Memorandum of Conversation, by the Counselor of the Department of State (MacArthur)

top secret


  • Points which UK May Raise at Bermuda regarding Atomic Energy Questions.


  • Sir Roger Makins, British Ambassador.
  • Douglas MacArthur II, Counselor.

Sir Roger Makins called today at his request. He said he had just had a letter from Sir Pierson Dixon indicating that in view of the satisfactory nature of the recent US–UK talks on atomic energy matters in Washington,1 it did not appear that Lord Cherwell would spring anything new on us at Bermuda. Dixon believed Cherwell would express satisfaction at the outcome of the recent Washington talks and that he would probably ask Admiral Strauss for more information relating to the scope of the amendments to the McMahon Act which the US Administration will put before the Congress. It is also possible that Lord Cherwell will discuss the possibility of some expansion of the existing US–UK modus vivendi based, I believe, on the 1948 agreement.2 Sir Roger made clear, however, that it was not anticipated that Lord Cherwell would wish to do more than discuss these matters with Admiral Strauss.* There was no indication that he [Page 1726]would ask Admiral Strauss’s agreement on anything at Bermuda.

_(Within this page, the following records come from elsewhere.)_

Properties predicted by machine learning (not calculations)

ML-r²SCAN+rVV10 predicts that the W(110)/B-ended MgB2(10−14) interface (remark: this method failed a lab check) has an ideal work of separation of 3.8 J/m2.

## YIrInGa4 [P4/mmm]
ML-r2SCAN results
mean sound speed: 2.7 km/s

## Mg4Mn3IrSi4 [P-4m2]
ML-r2SCAN results
mean sound speed: 3.8 km/s

## CaIrPdAl5 [Imm2]
ML-r2SCAN results
mean sound speed: 3.0 km/s

## YMnTiSi2 [I-4m2]
ML-r2SCAN results
mean sound speed: 4.2 km/s

## Rb2MgCdF6 [P4/mmm]
ML-r2SCAN results
mean sound speed: 3.1 km/s

## Ti2Zr2Al [P4/mbm]
ML-r2SCAN results
mean sound speed: 3.5 km/s

## MgCo2B6 [Immm]
ML-r2SCAN results
mean sound speed: 5.9 km/s

## double perovskite Sr2CaTeO6
ML-r2SCAN results
mean sound speed: 3.9 km/s

## Sc4Ti2In3Ni12Ir3 [Amm2]
ML-r2SCAN results
mean sound speed: 3.0 km/s

## As2NiSe6 [C2/m]
ML-r2SCAN+rVV10 results
mean sound speed: 1.9 km/s

## ScRuTe [F-43m]
ML-r2SCAN results
mean sound speed: 2.8 km/s

## CsNa2SbO3 [Pmmn]
ML-r2SCAN results
mean sound speed: 2.3 km/s

## Ta8Nb3AlZnW3 [Pmmm]
ML-r2SCAN results
mean sound speed: 2.5 km/s

## Y2GaSb [Amm2]
ML-r2SCAN results
mean sound speed: 3.1 km/s

## Mo8Nb3 [C2/m]
ML-r2SCAN results
mean sound speed: 3.7 km/s

## Sr3VGe2MoO10 [P-3m1]
ML-r2SCAN+U results
mean sound speed: 4.4 km/s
Surrogate-model predictions for known or invented materials (not calculations)

When Al1 As3 Li4 Zn1 in Cm (temperature: 300) is calculated with ML-r2SCAN, the isotopically pure average lattice thermal conductivity at 300 K (r2SCAN, BTE) is 2.61 W m-1 K-1.
We ran ML-r2SCAN on Ba1 Ca2 O4 Zn1 in P1 (temperature: 300) and found that its isotopically pure average lattice thermal conductivity at 300 K (r2SCAN, BTE) is 2.02 W m-1 K-1.
When Hg2CdCoS4 in Pmm2 is calculated with ML-r2SCAN+rVV10, the isotopically pure average lattice thermal conductivity at 300 K (r2SCAN, BTE) is 1.00 W m-1 K-1.
When CaMgCdPbF8 in Pm (at 300 K) is calculated with ML-r2SCAN, the κ_lat without phonon-isotope scattering is 1.34 W m-1 K-1.
When Ba1 Mg2 P2 in P3221 (temperature: 300) is calculated with ML-r2SCAN, the isotopically pure average lattice thermal conductivity at 300 K (r2SCAN, BTE) is 4.1 W m-1 K-1.
We ran ML-r2SCAN+rVV10 on Ge2TeSe in R3m (at 300 K) and found that its κ_lat without phonon-isotope scattering is 2.71 W m-1 K-1.
When K3 O3 P1 S1 in R3c (temp. 300 K) is calculated with ML-r2SCAN, the κ_lat without phonon-isotope scattering is 0.67 W m-1 K-1.
When Ba3 O15 Sn4 Tm4 in Pm (temp. 300 K) is calculated with ML-r2SCAN, the κ_lat without phonon-isotope scattering is 2.28 W m-1 K-1.
We ran ML-r2SCAN+rVV10 on Cs1 Na1 O1 in I4/mmm (temp. 300 K) and found that its κ_lat without phonon-isotope scattering is 1.78 W m-1 K-1.
We ran ML-r2SCAN on Ge1 O4 Ru1 in I41/acd (temperature: 300) and found that its isotopically pure average lattice thermal conductivity at 300 K (r2SCAN, BTE) is 32.0 W m-1 K-1.
When Cl1 O2 Sc1 Se1 in Pmmn (temp. 300 K) is calculated with ML-r2SCAN+rVV10, the κ_lat without phonon-isotope scattering is 4.0 W m-1 K-1.
We ran ML-r2SCAN on B4 H1 Li2 N5 in Pnma (temp. 300 K) and found that its κ_lat without phonon-isotope scattering is 13.0 W m-1 K-1.
When Cl2 Zr1 in R3m is calculated with ML-r2SCAN+rVV10, the isotopically pure average lattice thermal conductivity at 300 K (r2SCAN, BTE) is 28.5 W m-1 K-1.
When Cs1 Cu1 Gd2 S3 Te1 in Cmcm (temp. 300 K) is calculated with ML-r2SCAN+rVV10, the κ_lat without phonon-isotope scattering is 2.37 W m-1 K-1.
When Ba2 Mg1 S5 Zr1 in Cmc21 (temp. 300 K) is calculated with ML-r2SCAN+rVV10, the κ_lat without phonon-isotope scattering is 1.67 W m-1 K-1.
We ran ML-r2SCAN on Ag3 Hf1 Na1 Te4 in P-43m (temp. 300 K) and found that its κ_lat without phonon-isotope scattering is 0.77 W m-1 K-1.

ML-r2SCAN gives Ge2 Si2 Ta1 Ti5 W2 [#186] a G of 98 GPa.
ML-r²SCAN+rVV10 gives amorphous Si64Ca26B10 oxide (remark: a learned potential made the glass) a ΔE_f of -3.04 eV atom⁻¹.
ML-HSE06 predicts that C2H8AgN2O4Tc [#2] has an estimated energy gap of 3.71 eV.
ML-HSE06 gives BaMg2AsSb [P3m1] a high-frequency relative permittivity of 8.5.
ML-r2SCAN gives a neutral O monovacancy in Al1 Bi1 Mg2 O6 [#225] (O-rich) a formation energy E_f of 1.38 eV.
ML-r2SCAN predicts that Cd1 H5 K3 [#140] has an electron effective mass of 0.89 m₀.
ML-r2SCAN gives Ba1 Nb2 O7 Zn1 [#40] a static ε_r of 49.0.
ML-r2SCAN gives Al3In3RuSe11 [C2/m] an electron effective mass of 2.8 m₀.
Formula	Space group	Case	Method	Remark	Result
NbClF2	No. 63	-	ML-r2SCAN meta-GGA	-	electron band mass 4.3 m_e
Pt2SeS3	Pm	Fe on Pt's site, in the growth that favours it most	ML-r2SCAN+rVV10 with HSE06 band edges	further charges may be stable	defect formation energy E^f for a mid-gap Fermi level 0.65 eV
Ba2ThPuO6	No. 203	-	an ML model of an optimally tuned hybrid with spin-orbit coupling	-	estimated VBM–CBM gap 4.05 eV
K2SrSe2O7	No. 139	-	ML-r2SCAN+U	-	estimated VBM–CBM gap 3.27 eV
P213 PdGa(111) on P21/c ZrO2(110)	-	-	ML-r2SCAN+rVV10 with HSE06 band edges	this method failed a lab check	Φ_Bn 1.72 eV
Hg2GeBi4	No. 166	-	ML-r2SCAN+rVV10	-	estimated VBM–CBM gap 0.00 eV
Ca0.6Al0.4O1.2 deposited on InGaSb2	-	-	ML-r2SCAN with hybrid band edges	a learned potential made the glass; this method failed a lab check	barrier height for electrons going from InGaSb2 to Ca0.6Al0.4O1.2 2.86 eV
Y7Ga2Se2	No. 44	Ga vacancy migration, path: the easiest	ML-r2SCAN on a learned potential's paths	-	activation energy for migration 2.20 eV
Neural-network predictions for materials that may not exist (not calculations)

BaMnTeO6 [P-6c2], (0001) surface by ML-r²SCAN => surface energy per unit area 1.0 J m⁻²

* Pt5P2 (P4/mmm, #123), (112) face: ML-RPBE adsorption energy of H by RPBE -0.30 eV
* PtSiP (Pbca), (010) surface: ML-DFT (r2SCAN) adsorption energy of H by r2SCAN -0.54 eV
* As2NbNi9 (P4/mmm), (001) surface: ML-RPBE adsorption energy of H by RPBE -0.46 eV
* ZrNbVBC (R-3m, #166), (01-15) face: ML-RPBE adsorption energy of N by RPBE -2.41 eV
* Ta2SiN (P63/mmc, #194), (0001) face: an ML model of the study of adsorption in HSE06+D4 (starting from r2SCAN's structures) adsorption energy of H by HSE06+D4 -1.12 eV
* Zr3Tl2B4 (P-3m1), (10-13) surface: ML-DFT (r2SCAN) adsorption energy of F by r2SCAN -2.38 eV
* MgNi4O5 (P63/mmc, #194), (21-30) face: an ML model of the study of adsorption in HSE06 (starting from r2SCAN's structures) adsorption energy of H by HSE06 0.12 eV
* TaWTe4 (Cm), (11-1) surface: ML-RPBE adsorption energy of O by RPBE 0.47 eV
* La2Ir3Si (R-3m, #166), (0001) face: ML-RPBE adsorption energy of N by RPBE -0.88 eV
* Pt5Rh2Pd (Immm), (110) surface: ML-DFT (r2SCAN) adsorption energy of CO by r2SCAN -2.10 eV
* Zr3V2Sn3 (P63/mcm, #193), (10-10) face: ML-DFT (r2SCAN) adsorption energy of H by r2SCAN -1.14 eV
* NaIr4F4 (I422), (100) surface: an ML model of the study of adsorption in HSE06 (starting from r2SCAN+rVV10's structures) adsorption energy of O by HSE06 2.09 eV
* Ag2SnSeS2 (Cmc21, #36), (100) face: an ML model of the study of adsorption in HSE06 (starting from r2SCAN's structures) adsorption energy of S by HSE06 1.27 eV
* Ir7PtAu8Br (Pmmn, #59), (100) face: ML-RPBE adsorption energy of N by RPBE 1.70 eV
* Ge11Bi4Se16S4 (R-3m, #166), (01-12) face: ML-RPBE adsorption energy of H by RPBE 0.06 eV
* YPd5B2 (Immm, #71), (103) face: ML-DFT (r2SCAN) adsorption energy of CH3 by r2SCAN 0.23 eV
* W4Si8N16F (P63/mmc, #194), (0001) face: ML-DFT (r2SCAN) adsorption energy of H by r2SCAN 0.26 eV
* WNi (Pm-3m), (211) surface: ML-RPBE adsorption energy of CO by RPBE -1.94 eV
* Ag2CdSnSeS3 (Pc, #7), (230) face: an ML model of the study of adsorption in HSE06 (starting from r2SCAN's structures) adsorption energy of CO by HSE06 -0.24 eV
* Mg2Au5Sn (Pbam, #55), (201) face: an ML model of the study of adsorption in HSE06+D4 (starting from r2SCAN's structures) adsorption energy of CH3 by HSE06+D4 0.75 eV
* Ni2Pt (Immm), (121) surface: ML-RPBE adsorption energy of O by RPBE 0.50 eV
* Ir4Zn3Ga (Im-3m, #229), (211) face: ML-RPBE adsorption energy of N by RPBE -0.07 eV
* ZnAlCrS4 (P3m1, #156), (11-20) face: ML-RPBE adsorption energy of H by RPBE 0.38 eV
* ThPd4Rh3 (I4/mmm, #139), (114) face: ML-DFT (r2SCAN) adsorption energy of CO by r2SCAN -2.39 eV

* Mg3Al2SnPt in Imm2: ML-r2SCAN meta-GGA elastic modulus c44 31.8 GPa
* CoKF₄ in P4/n, tetragonal: ML-r²SCAN+U shifted to the HSE06 gap index of refraction at 589 nm 1.57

Sir Roger then said he wished to speak on a personal and highly confidential basis about a related matter. He said there were clear indications that Churchill is still very much rankled by what he considers the US backing down on Chuchill’s understanding of the wartime agreements with respect to US–UK atomic energy partnership. He said “the old man” seems to have convinced himself that Roosevelt at Quebec gave him assurances on which he later reneged. Sir Roger said Churchill also has the feeling that Truman made some verbal promise to him in 1945 (presumably at Potsdam) with respect to US and UK sharing atomic energy knowledge on which President Truman subsequently reneged. In fact, Churchill continues to brood about all this and is now in quite a bitter frame of mind. Sir Roger said Churchill would be strongly advised not to take this matter up with the President, and in particular not to make an harangue about the past promises broken by the US in this field.… Sir Roger indicated that in view of the satisfactory way in which matters were now progressing, it would be particularly unfortunate to get into a hassle.

He expressed the personal view that wartime agreements were wartime agreements and were obviously for the duration of hostilities. Generally speaking, the British felt that we had not been as forthcoming with them on atomic energy matters as we should have been, but this was all in the past, and should not be raked up again. The only thing that was really important was that in the future we work together in the closest feasible cooperation in the atomic energy field.

The discussion then turned to questions the French would put to us at Bermuda regarding the recent US–UK–Canadian agreement on exchanges of information relating to the effects of atomic explosions. Sir Roger said the British believed we should play this “straight” and make very clear that there was no new sensational agreement with the US, UK, and Canada; that since the last war there had been arrangements for the exchange of information of certain kinds in the atomic energy field; and that recently agreement had been reached among the three simply to extend in the technical field existing arrangements; this extension of the existing arangements would simply mean that better information on the effects of atomic explosions would be obtained which in turn would enable military and civil defense planners to plan with greater effectiveness. In other words, to stress that there had been no new agreement reached, but rather there had simply been an extension of technical information stemming from the existing arrangements.

  1. Documentation on the United States–United Kingdom talks on atomic energy matters is presented in volume ii .
  2. For documentation on the United States–United Kingdom modus vivendi of 1948 on atomic energy matters, see Foreign Relations, 1948, vol. i, pp. 677 ff.
  3. He also mentioned Cherwell might wish to discuss the raw materials problem and US–UK cooperation in greater civilian use of fissionable material. [Footnote in the source text.]